By Maria Eloisa Capurro and Amara Omeokwe
Federal Reserve Governor Lisa Cook called the July jobs report “concerning,” and said it could signal an inflection point for the US economy.
“These revisions are somewhat typical of turning points,” Cook said Wednesday during a moderated discussion organized by the Boston Fed.
Data published last week pointed to a sharp cooling in the labor market over the last few months. Employers added a lower-than-expected 73,000 jobs in July, and gains in the prior two months were revised down by nearly 260,000, according to the Bureau of Labor Statistics. The unemployment rate ticked up to 4.2% from 4.1% in June.
Just two days before the release, Fed policymakers kept interest rates steady out of concern for the impact of tariffs on inflation. Fed Chair Jerome Powell said the labor market’s stability also gave the central bank time to collect more information before adjusting rates.
Earlier on Wednesday, Minneapolis Fed President Neel Kashkari pointed to the jobs report and other evidence that the US economy is slowing to say an interest-rate cut might be appropriate in the “near term.” He added that he still expects the Fed to lower rates twice before the end of 2025.

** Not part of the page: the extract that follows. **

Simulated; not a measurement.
{"formula": "Ba3Ti2O7", "space_group": "Fmm2", "property": "relaxed structure and formation energy", "method": {"name": "r²SCAN", "program": "dft", "known_error": "On oxides and halides in our tests, it missed measured formation enthalpies by 0.07 eV per atom and volumes by 1% on average. Its competing phases and elements may have used one too. Put on one zero, their energies agreed within 0.13 meV per atom in nine of ten, but about one magnetic run in fifty ended in another state."}, "notes": ["A learned potential took the relaxation's first steps, and DFT finished it. No distortion of lower symmetry was looked for, except any that an order of spins or orbitals brings, so the crystal may be unstable against one.", "The hull is built from a list of measured and predicted phases of these elements, in the same method. Most of those were relaxed by a learned potential and then loosely by DFT, which in a few left the potential's cell as it was.", "In our tests the cohesive energies of 22 transition metals missed by 0.4 eV per atom on average, and a compound carries its elements' errors in proportion.", "A label such as Ba1 counts that element's sites, in the structure's order.", "The formation energy is relative to bcc Ba, ω-Ti (lower in r²SCAN than its usual form) and O₂ molecules.", "The relaxed crystal is itself among the listed phases, one from the Materials Project.", "The gap in r²SCAN is typically 20 to 30% too narrow, by our tests."], "values": {"formation_energy_eV_per_atom": -3.332, "energy_above_hull_meV_per_atom": 5, "cohesive_energy_eV_per_atom": 6.28, "band_gap_eV": 2.77, "gap_is_direct": false, "least_direct_gap_eV": 2.95, "density_g_per_cm3": 5.96, "volume_Å3_per_atom": 14.4, "magnetic_order": "none", "dimensions_of_bonding": 3, "is_polar": true, "nearest_neighbours_Å": {"Ti–O": 1.89, "Ba–O": 2.74}, "neighbours": {"Ba1": "12 O at 2.77 to 2.94 Å [BaO₁₂ cuboctahedron]", "Ba2": "9 O at 2.74 to 2.93 Å", "Ti": "6 O at 1.89 to 2.15 Å [TiO₆ octahedron, uneven bonds, angles 85 to 95°]", "O1": "2 Ti at 2.02 Å (171° apart) and 4 Ba (1 at 2.77, 2 at 2.85 and 1 at 2.94 Å)", "O2": "1 Ti at 1.94 Å and 5 Ba at 2.77 to 2.93 Å", "O3": "2 Ti at 1.89 and 2.15 Å (175° apart) and 4 Ba at 2.74 to 2.88 Å"}, "shortest_distances_of_other_pairs_Å": {"Ba–Ti": 3.36, "Ba–Ba": 3.9}, "lowest_mixture_of_other_formulas": [{"formula": "Ba2TiO4", "space_group": "P2_1/c", "share_of_atoms": 0.583, "formation_energy_eV_per_atom": -3.286, "structure_is_from": "the Materials Project"}, {"formula": "BaTiO3", "space_group": "R3m", "share_of_atoms": 0.417, "formation_energy_eV_per_atom": -3.408, "structure_is_from": "the Materials Project"}], "energy_above_that_mixture_meV_per_atom": 5}, "structure": {"cell": {"a": 5.697, "b": 21.234, "c": 5.714}, "sites": [["Ba", "4a", 0, 0, 0], ["Ba", "8c", 0, 0.1835, 0.0014], ["Ti", "8c", 0, 0.095, 0.4882], ["O", "4a", 0, 0, 0.5147], ["O", "8c", 0, 0.1861, 0.5142], ["O", "16e", 0.245, 0.0945, 0.2659]], "relaxed_in": "r²SCAN", "before_relaxation": {"source": "a calculated one from the Materials Project", "space_group": "Fmm2", "cell": {"a": 5.745, "b": 21.459, "c": 5.767}, "sites": [["Ba", "4a", 0, 0, 0], ["Ba", "8c", 0, 0.1828, 0.0017], ["Ti", "8c", 0, 0.0948, 0.4861], ["O", "4a", 0, 0, 0.5119], ["O", "8c", 0, 0.1857, 0.5109], ["O", "16e", 0.2445, 0.0941, 0.2644]]}}, "notes_on_the_results": {"notes": ["Through its 12 O, Ba1 shares faces with 6 Ba and 8 Ti, and corners with 12 Ba. Through its 9 O, Ba2 shares faces with 5 Ba and 4 Ti, edges with 4 Ba, and corners with 8 Ba and 1 Ti. Through its 6 O, Ti shares faces with 8 Ba, and corners with 1 Ba and 5 Ti (Ti–O–Ti 171 to 175°).", "Another structure of this formula, one built by analogy with a form of Ba₃Hf₂O₇, in space group I4/mmm, lies 2 meV per atom above the crystal, which counts as a tie, and has nearly the same volume.", "No moments survive from a start with parallel spins.", "The band gap is indirect, from the zone-boundary point k = (0, 0, 1) to the zone-boundary point k = (0, 1, 0). The least direct gap lies at the zone-boundary point k = (0, 1, 0). Here k is in the reciprocal axes of the conventional cell."]}, "run_times": {"relaxation_and_ground_state": ["r²SCAN single point, 2 runs (12 atoms): 13 s (64 k-points, spin-polarised) and 19 s (243 k-points) on 4 vCPUs (AMD EPYC).", "r²SCAN relaxation (12 atoms, 64 k-points, 6 steps): 19 s on 4 vCPUs (AMD EPYC).", "r²SCAN single point with band energies, 2 runs (12 atoms, 64 k-points): 15 s (bands at 46 k-points) and 22 s (bands at 85 k-points) on 4 vCPUs (AMD EPYC).", "Together these used 5.9 vCPU-minutes."]}}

Fed officials next meet Sept. 16-17.
Cook also said the ongoing period of uncertainty facing companies was acting like a tax. She said business leaders report spending significant amounts of time managing uncertainty.
“This is deadweight loss,” she said.
Boston Fed President Susan Collins, speaking on the same panel, agreed, saying an “uncertainty tax” was “top of mind across a wide range of different industries.”
While uncertainty has been blamed for slowing business investment, Collins said it’s also affecting pricing decisions.
“I do also hear about uncertainty leading to a wait-and-see in terms of how to think about pricing decisions, especially coming out of a period of high inflation,” Collins said.